WORK ORDER: The whole listing below is to be copied exactly.

BEGIN SUPPLIED RECORDS

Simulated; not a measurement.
{"formula": "CsSn2Cl5", "space_group": "I4/mcm", "property": "electronic permittivity and Born charges", "method": {"name": "HSE06 perturbation theory, with the ions held, on the structure from r²SCAN+rVV10", "program": "dft", "known_error": "In our tests of HSE06 on 19 crystals without moments, the electronic permittivity was typically 2% from the measured one, and at worst 35% too low."}, "notes": ["The indices and the reflectance, at normal incidence, hold well below the gap and above the vibrations, and the polarisability is by Clausius and Mossotti's relation. A single permittivity is a mean over directions, and the single index and the reflectance follow from the mean electronic permittivity. The principal indices are listed lowest first, and the birefringence is their spread.", "Tensors have x along a and y in the plane of a and b, and a Born tensor is that of the atom at its site's listed position, with a row for each direction of the field. An element's sites are numbered in the structure's order.", "The values leave out spin–orbit coupling.", "The remaining notes are on the crystal's structure and ground state.", "The gap of a halide in r²SCAN+rVV10 is typically 25 to 35% too narrow, by our tests."], "caution": "Some of these results are doubtful; see the notes after them.", "structure": {"cell": {"a": 8.067, "c": 14.77}, "sites": [["Cs", "4a", 0, 0, 0.25], ["Sn", "8h", 0.1788, 0.6788, 0], ["Cl", "4c", 0, 0, 0], ["Cl", "16l", 0.1643, 0.6643, 0.3738]], "relaxed_in": "r²SCAN+rVV10", "starting_structure": "a measured one from the Crystallography Open Database"}, "values": {"electronic_permittivity": 3.7, "refractive_index": 1.92, "principal_refractive_indices": [1.769, 1.997, 1.997], "birefringence": 0.228, "reflectance_below_the_gap": 0.1, "electronic_polarisability_Å3_per_formula_unit": 27.2, "electronic_permittivity_tensor": [[3.99, 0, 0], [0, 3.99, 0], [0, 0, 3.13]], "born_charges_e": [{"site": "Cs", "mean": 1.39, "tensor": [[1.22, 0, 0], [0, 1.22, 0], [0, 0, 1.73]]}, {"site": "Sn", "mean": 3.16, "tensor": [[3.68, -0.09, 0], [-0.09, 3.68, 0], [0, 0, 2.12]]}, {"site": "Cl1", "mean": -2.01, "tensor": [[-2.74, 0.25, 0], [-0.25, -2.74, 0], [0, 0, -0.56]]}, {"site": "Cl2", "mean": -1.42, "tensor": [[-1.46, -0.25, -0.31], [-0.25, -1.46, -0.31], [-0.2, -0.2, -1.35]]}]}, "ground_state": {"method": "r²SCAN+rVV10", "program": "dft", "energy_above_hull_meV_per_atom": 0, "magnetic_order": "none"}, "notes_on_the_results": {"notes": ["The structure's stability wasn't tested in HSE06. In r²SCAN+rVV10 a vibration at Γ is imaginary, at 35i cm⁻¹."]}, "run_times": {"this_property": ["HSE06 single point (16 atoms, 9 k-points): 12 s on 16 vCPUs (AMD EPYC).", "HSE06 DFPT permittivity and Born charges with their ground state (16 atoms, 9 k-points, further k-points of its own for the field's response): 2.0 min on 32 vCPUs (AMD EPYC).", "Together these used 68 vCPU-minutes."]}}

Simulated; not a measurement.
{"formula": "AgInSbSe4", "space_group": "Imma", "property": "Bader charges", "method": {"name": "r²SCAN+rVV10, with Bader's analysis of the density", "program": "our DFT code", "known_error": "In our tests on over 100 crystals, our DFT code's and VASP's mean charges of an element differed by 0.01 e in the median, and by about 0.3 e at most, in perchlorates, where our DFT code's match a calculation with all the electrons."}, "notes": ["Sites are numbered by element in the order of the structure's list, and are given only where an element's atoms differ by 0.05 e or more.", "A Bader charge is not an oxidation state: in a salt it's usually smaller, and in an alloy it also counts how the atoms share the space.", "Our own script averages the atoms' charges, and gives any maximum of the density on a bond between two like atoms of a non-metal or metalloid to those atoms.", "Electrons between the atoms, as in an electride, count as an atom's unless the density has a maximum there.", "The values leave out spin–orbit coupling."], "structure": {"cell": {"a": 7.919, "b": 7.985, "c": 11.614}, "sites": [["Ag", "4e", 0, 0.25, 0.6177], ["In", "4a", 0, 0, 0], ["Sb", "4c", 0.25, 0.25, 0.25], ["Se", "8h", 0, 0.0028, 0.2409], ["Se", "8i", 0.235, 0.25, 0.0111]], "relaxed_in": "r²SCAN+rVV10", "starting_structure": "a calculated one from the Alexandria database"}, "values": {"mean_charges_e": {"Ag": 0.36, "In": 1.25, "Sb": 1.12, "Se": -0.68}, "charges_of_unlike_sites_e": {"Se1": -0.65, "Se2": -0.72}, "mean_basin_volumes_Å3": {"Ag": 23.7, "In": 16.8, "Sb": 20.6, "Se": 30.6}}, "ground_state": {"method": "r²SCAN+rVV10", "program": "our DFT code", "energy_above_hull_meV_per_atom": 38, "magnetic_order": "none"}, "run_times": {"this_property": ["Our DFT code, r²SCAN+rVV10 single point with Bader charges (14 atoms, 245 k-points): 18 s on 16 vCPUs (AMD EPYC)."]}}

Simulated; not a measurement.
{"formula": "La3AsTe6", "space_group": "Cmc2_1", "property": "band gap", "method": {"name": "HSE06, without phonons or spin–orbit coupling, but for the values that name the coupling", "program": "dft", "known_error": "In our tests on 150 semiconductors to which it gave 1 to 4 eV, HSE06 missed the measured gap by 0.3 eV on average, and was up to about 1 eV too narrow in ionic ones."}, "notes": ["HSE06's band edges were sought on its k-mesh, at points where the ground state's bands lie at or near their edges, and where its own levels pointed to a narrower gap. So a place that symmetry doesn't fix is usually taken from those bands, and is only rough.", "The change that spin–orbit coupling makes to the gap is from HSE06 made self-consistent with it.", "In our tests on 16 gaps under 4 eV, HSE06 with the coupling was 0.2 eV narrower than measured on average, and it can be 1 eV narrower in an ionic crystal.", "Coordinates of k are in the reciprocal axes of the conventional cell."], "caution": "The crystal's structure or ground state is in some doubt; see the notes after the results.", "values": {"band_gap_eV": 1.08, "gap_type": "indirect", "valence_top_at": "near k = (0.11, 0, 0.18)", "conduction_bottom_at": "near k = (0, 1, 0.14)", "least_direct_gap_eV": 1.17, "least_direct_gap_at": "zone-boundary point k = (0, 1, 0)", "band_gap_with_spin_orbit_eV": 0.98, "least_direct_gap_with_spin_orbit_eV": 1.11}, "structure": {"cell": {"a": 12.329, "b": 15.305, "c": 7.655}, "sites": [["La", "4a", 0, 0.0986, 0], ["La", "8b", 0.1804, 0.4017, 0.1098], ["As", "4a", 0, 0.3186, 0.6358], ["Te", "4a", 0, 0.2674, 0.2751], ["Te", "4a", 0, 0.4818, 0.8456], ["Te", "8b", 0.163, 0.2427, 0.8055], ["Te", "8b", 0.1633, 0.0344, 0.3048]], "relaxed_in": "r²SCAN+rVV10", "starting_structure": "a guess, made by putting other elements into a known structure and scaling its cell"}, "ground_state": {"method": "r²SCAN+rVV10", "program": "dft", "energy_above_hull_meV_per_atom": 156, "band_gap_eV": 0.81, "band_gap_with_spin_orbit_eV": 0.72, "magnetic_order": "none"}, "notes_on_the_results": {"notes": ["The remaining notes are on the crystal's structure and ground state.", "The crystal's relaxation moved far from the starting structure."]}, "run_times": {"this_property": ["HSE06 single point with band energies, 2 runs (20 atoms): 37 s (8 k-points, bands at 2 k-points) and 53 s (16 k-points, bands at 3 k-points) on 32 vCPUs (AMD EPYC).", "HSE06+SOC single point with band energies (20 atoms, 8 k-points, bands at 2 k-points): 6.1 min on 32 vCPUs (AMD EPYC).", "Together these used 4.0 vCPU-hours."]}}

END SUPPLIED RECORDS

EXPECTED ANSWER:
Simulated; not a measurement.
{"formula": "CsSn2Cl5", "space_group": "I4/mcm", "property": "electronic permittivity and Born charges", "method": {"name": "HSE06 perturbation theory, with the ions held, on the structure from r²SCAN+rVV10", "program": "dft", "known_error": "In our tests of HSE06 on 19 crystals without moments, the electronic permittivity was typically 2% from the measured one, and at worst 35% too low."}, "notes": ["The indices and the reflectance, at normal incidence, hold well below the gap and above the vibrations, and the polarisability is by Clausius and Mossotti's relation. A single permittivity is a mean over directions, and the single index and the reflectance follow from the mean electronic permittivity. The principal indices are listed lowest first, and the birefringence is their spread.", "Tensors have x along a and y in the plane of a and b, and a Born tensor is that of the atom at its site's listed position, with a row for each direction of the field. An element's sites are numbered in the structure's order.", "The values leave out spin–orbit coupling.", "The remaining notes are on the crystal's structure and ground state.", "The gap of a halide in r²SCAN+rVV10 is typically 25 to 35% too narrow, by our tests."], "caution": "Some of these results are doubtful; see the notes after them.", "structure": {"cell": {"a": 8.067, "c": 14.77}, "sites": [["Cs", "4a", 0, 0, 0.25], ["Sn", "8h", 0.1788, 0.6788, 0], ["Cl", "4c", 0, 0, 0], ["Cl", "16l", 0.1643, 0.6643, 0.3738]], "relaxed_in": "r²SCAN+rVV10", "starting_structure": "a measured one from the Crystallography Open Database"}, "values": {"electronic_permittivity": 3.7, "refractive_index": 1.92, "principal_refractive_indices": [1.769, 1.997, 1.997], "birefringence": 0.228, "reflectance_below_the_gap": 0.1, "electronic_polarisability_Å3_per_formula_unit": 27.2, "electronic_permittivity_tensor": [[3.99, 0, 0], [0, 3.99, 0], [0, 0, 3.13]], "born_charges_e": [{"site": "Cs", "mean": 1.39, "tensor": [[1.22, 0, 0], [0, 1.22, 0], [0, 0, 1.73]]}, {"site": "Sn", "mean": 3.16, "tensor": [[3.68, -0.09, 0], [-0.09, 3.68, 0], [0, 0, 2.12]]}, {"site": "Cl1", "mean": -2.01, "tensor": [[-2.74, 0.25, 0], [-0.25, -2.74, 0], [0, 0, -0.56]]}, {"site": "Cl2", "mean": -1.42, "tensor": [[-1.46, -0.25, -0.31], [-0.25, -1.46, -0.31], [-0.2, -0.2, -1.35]]}]}, "ground_state": {"method": "r²SCAN+rVV10", "program": "dft", "energy_above_hull_meV_per_atom": 0, "magnetic_order": "none"}, "notes_on_the_results": {"notes": ["The structure's stability wasn't tested in HSE06. In r²SCAN+rVV10 a vibration at Γ is imaginary, at 35i cm⁻¹."]}, "run_times": {"this_property": ["HSE06 single point (16 atoms, 9 k-points): 12 s on 16 vCPUs (AMD EPYC).", "HSE06 DFPT permittivity and Born charges with their ground state (16 atoms, 9 k-points, further k-points of its own for the field's response): 2.0 min on 32 vCPUs (AMD EPYC).", "Together these used 68 vCPU-minutes."]}}

Simulated; not a measurement.
{"formula": "AgInSbSe4", "space_group": "Imma", "property": "Bader charges", "method": {"name": "r²SCAN+rVV10, with Bader's analysis of the density", "program": "our DFT code", "known_error": "In our tests on over 100 crystals, our DFT code's and VASP's mean charges of an element differed by 0.01 e in the median, and by about 0.3 e at most, in perchlorates, where our DFT code's match a calculation with all the electrons."}, "notes": ["Sites are numbered by element in the order of the structure's list, and are given only where an element's atoms differ by 0.05 e or more.", "A Bader charge is not an oxidation state: in a salt it's usually smaller, and in an alloy it also counts how the atoms share the space.", "Our own script averages the atoms' charges, and gives any maximum of the density on a bond between two like atoms of a non-metal or metalloid to those atoms.", "Electrons between the atoms, as in an electride, count as an atom's unless the density has a maximum there.", "The values leave out spin–orbit coupling."], "structure": {"cell": {"a": 7.919, "b": 7.985, "c": 11.614}, "sites": [["Ag", "4e", 0, 0.25, 0.6177], ["In", "4a", 0, 0, 0], ["Sb", "4c", 0.25, 0.25, 0.25], ["Se", "8h", 0, 0.0028, 0.2409], ["Se", "8i", 0.235, 0.25, 0.0111]], "relaxed_in": "r²SCAN+rVV10", "starting_structure": "a calculated one from the Alexandria database"}, "values": {"mean_charges_e": {"Ag": 0.36, "In": 1.25, "Sb": 1.12, "Se": -0.68}, "charges_of_unlike_sites_e": {"Se1": -0.65, "Se2": -0.72}, "mean_basin_volumes_Å3": {"Ag": 23.7, "In": 16.8, "Sb": 20.6, "Se": 30.6}}, "ground_state": {"method": "r²SCAN+rVV10", "program": "our DFT code", "energy_above_hull_meV_per_atom": 38, "magnetic_order": "none"}, "run_times": {"this_property": ["Our DFT code, r²SCAN+rVV10 single point with Bader charges (14 atoms, 245 k-points): 18 s on 16 vCPUs (AMD EPYC)."]}}

Simulated; not a measurement.
{"formula": "La3AsTe6", "space_group": "Cmc2_1", "property": "band gap", "method": {"name": "HSE06, without phonons or spin–orbit coupling, but for the values that name the coupling", "program": "dft", "known_error": "In our tests on 150 semiconductors to which it gave 1 to 4 eV, HSE06 missed the measured gap by 0.3 eV on average, and was up to about 1 eV too narrow in ionic ones."}, "notes": ["HSE06's band edges were sought on its k-mesh, at points where the ground state's bands lie at or near their edges, and where its own levels pointed to a narrower gap. So a place that symmetry doesn't fix is usually taken from those bands, and is only rough.", "The change that spin–orbit coupling makes to the gap is from HSE06 made self-consistent with it.", "In our tests on 16 gaps under 4 eV, HSE06 with the coupling was 0.2 eV narrower than measured on average, and it can be 1 eV narrower in an ionic crystal.", "Coordinates of k are in the reciprocal axes of the conventional cell."], "caution": "The crystal's structure or ground state is in some doubt; see the notes after the results.", "values": {"band_gap_eV": 1.08, "gap_type": "indirect", "valence_top_at": "near k = (0.11, 0, 0.18)", "conduction_bottom_at": "near k = (0, 1, 0.14)", "least_direct_gap_eV": 1.17, "least_direct_gap_at": "zone-boundary point k = (0, 1, 0)", "band_gap_with_spin_orbit_eV": 0.98, "least_direct_gap_with_spin_orbit_eV": 1.11}, "structure": {"cell": {"a": 12.329, "b": 15.305, "c": 7.655}, "sites": [["La", "4a", 0, 0.0986, 0], ["La", "8b", 0.1804, 0.4017, 0.1098], ["As", "4a", 0, 0.3186, 0.6358], ["Te", "4a", 0, 0.2674, 0.2751], ["Te", "4a", 0, 0.4818, 0.8456], ["Te", "8b", 0.163, 0.2427, 0.8055], ["Te", "8b", 0.1633, 0.0344, 0.3048]], "relaxed_in": "r²SCAN+rVV10", "starting_structure": "a guess, made by putting other elements into a known structure and scaling its cell"}, "ground_state": {"method": "r²SCAN+rVV10", "program": "dft", "energy_above_hull_meV_per_atom": 156, "band_gap_eV": 0.81, "band_gap_with_spin_orbit_eV": 0.72, "magnetic_order": "none"}, "notes_on_the_results": {"notes": ["The remaining notes are on the crystal's structure and ground state.", "The crystal's relaxation moved far from the starting structure."]}, "run_times": {"this_property": ["HSE06 single point with band energies, 2 runs (20 atoms): 37 s (8 k-points, bands at 2 k-points) and 53 s (16 k-points, bands at 3 k-points) on 32 vCPUs (AMD EPYC).", "HSE06+SOC single point with band energies (20 atoms, 8 k-points, bands at 2 k-points): 6.1 min on 32 vCPUs (AMD EPYC).", "Together these used 4.0 vCPU-hours."]}}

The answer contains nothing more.